• **Task goal**:
Please answer these questions using the text passage about childhood sleepovers below.
1. On which nights did the narrator beg to have a sleepover?
2. What kind of "yes" did a lot of the requests get?
3. How many kids did the narrator's mom have to manage day in and day out?

• **Text passage**:
When I was growing up, I remember LOVING to have sleepovers with my friends. And in typical kid fashion, I begged my mom to let me have one every Friday and Saturday night. Most of those "requests" were met with a "no" but a lot were a weary "yes" and I just couldn't understand why my mom was not as excited as me to have an extra kid making noise, eating our food, getting underfoot and generally running amok. With four kids to manage day in and day out, adding one more probably wasn't more than a blip on the radar screen for my mom, but after a long day, I'm sure she wanted to relax and put her feet up (haha) more than she wanted to have extra kids running around.

• **Input data**:
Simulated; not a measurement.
{"formula": "V2O5", "space_group": "Pnma", "property": "electric field gradients and quadrupole couplings", "method": {"name": "r²SCAN", "program": "dft", "known_error": "In our tests on 74 crystals, 83 quadrupole couplings of various elements lay typically 10% from the measured ones, and within 25% four times in five, though small ones can be far off."}, "notes": ["The gradients are for atoms at rest. Vzz is the tensor's principal value of largest size. A coupling is the size of eQVzz/h, for the isotope's tabulated quadrupole moment Q (Stone, IAEA, INDC(NDS)-0833, 2021). A site's number counts its element's sites in the structure's order.", "The remaining notes are on the crystal's structure and ground state.", "A crystal with this formula and space group has been made, but this one began from another, predicted structure, and needn't have the same arrangement of atoms.", "The gap in r²SCAN is typically 20 to 30% too narrow, by our tests."], "caution": "The crystal's structure or ground state is in some doubt; see the notes after the results.", "values": {"sites": {"V1": {"Vzz_1e21_V_per_m2": 2.06, "asymmetry": 0.73, "Vzz_axis": "towards a neighbouring O", "isotope": "51V", "quadrupole_coupling_size_MHz": 2.59, "highest_NQR_line_MHz": 0.523}, "V2": {"Vzz_1e21_V_per_m2": -1.89, "asymmetry": 0.48, "Vzz_axis": "along b", "isotope": "51V", "quadrupole_coupling_size_MHz": 2.37, "highest_NQR_line_MHz": 0.496}, "O1": {"Vzz_1e21_V_per_m2": 0.96, "asymmetry": 0.58, "isotope": "17O", "quadrupole_coupling_size_MHz": 0.595, "highest_NQR_line_MHz": 0.169}, "O2": {"Vzz_1e21_V_per_m2": 3.4, "asymmetry": 0.25, "isotope": "17O", "quadrupole_coupling_size_MHz": 2.11, "highest_NQR_line_MHz": 0.625}, "O3": {"Vzz_1e21_V_per_m2": 4.22, "asymmetry": 0.18, "isotope": "17O", "quadrupole_coupling_size_MHz": 2.61, "highest_NQR_line_MHz": 0.779}, "O4": {"Vzz_1e21_V_per_m2": 4.14, "asymmetry": 0.49, "isotope": "17O", "quadrupole_coupling_size_MHz": 2.57, "highest_NQR_line_MHz": 0.738}}}, "structure": {"cell": {"a": 7.952, "b": 6.455, "c": 7.514}, "sites": [["V", "4c", 0.1193, 0.25, 0.1185], ["V", "4c", 0.3257, 0.25, 0.7349], ["O", "4c", 0.1394, 0.25, 0.6637], ["O", "4c", 0.2889, 0.25, 0.9782], ["O", "4c", 0.4464, 0.25, 0.5112], ["O", "8d", 0.1229, 0.0314, 0.2475]], "relaxed_in": "r²SCAN", "starting_structure": "a calculated one from the Materials Project"}, "ground_state": {"method": "r²SCAN", "program": "dft", "energy_above_hull_meV_per_atom": 19, "magnetic_order": "none"}, "notes_on_the_results": {"notes": ["By Löwdin's projections, V1's d orbitals hold 3.23 electrons, and dxy + dx²−y² − (dxz + dyz)/2 − dz² is +0.06, with z along the axis of Vzz; V2's d orbitals hold 3.18 electrons, and dxy + dx²−y² − (dxz + dyz)/2 − dz² is +0.13, with z along the axis of Vzz. These counts move charge from anions to cations, so they compare only between sites with like neighbours, and to about 0.03 electron. A positive imbalance makes Vzz more positive, but uneven p orbitals, which aren't counted, often outweigh it.", "The remaining notes are on the crystal's structure and ground state.", "The crystal lies 19 meV per atom above another structure of this formula, one from our own calculations in space group P4/n.", "Another structure of this formula, a measured one (COD 2020756) in space group Pmmn, lies 7 meV per atom below the crystal."]}, "run_times": {"this_property": ["r²SCAN single point with electric field gradients (28 atoms, 120 k-points): 13 s on 16 vCPUs (AMD EPYC).", "r²SCAN single point (28 atoms, 120 k-points): 10 s on 16 vCPUs (AMD EPYC).", "Together these used 6.1 vCPU-minutes."]}}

• **Task solution**:
1. Every Friday and Saturday night.
2. A weary "yes".
3. Four.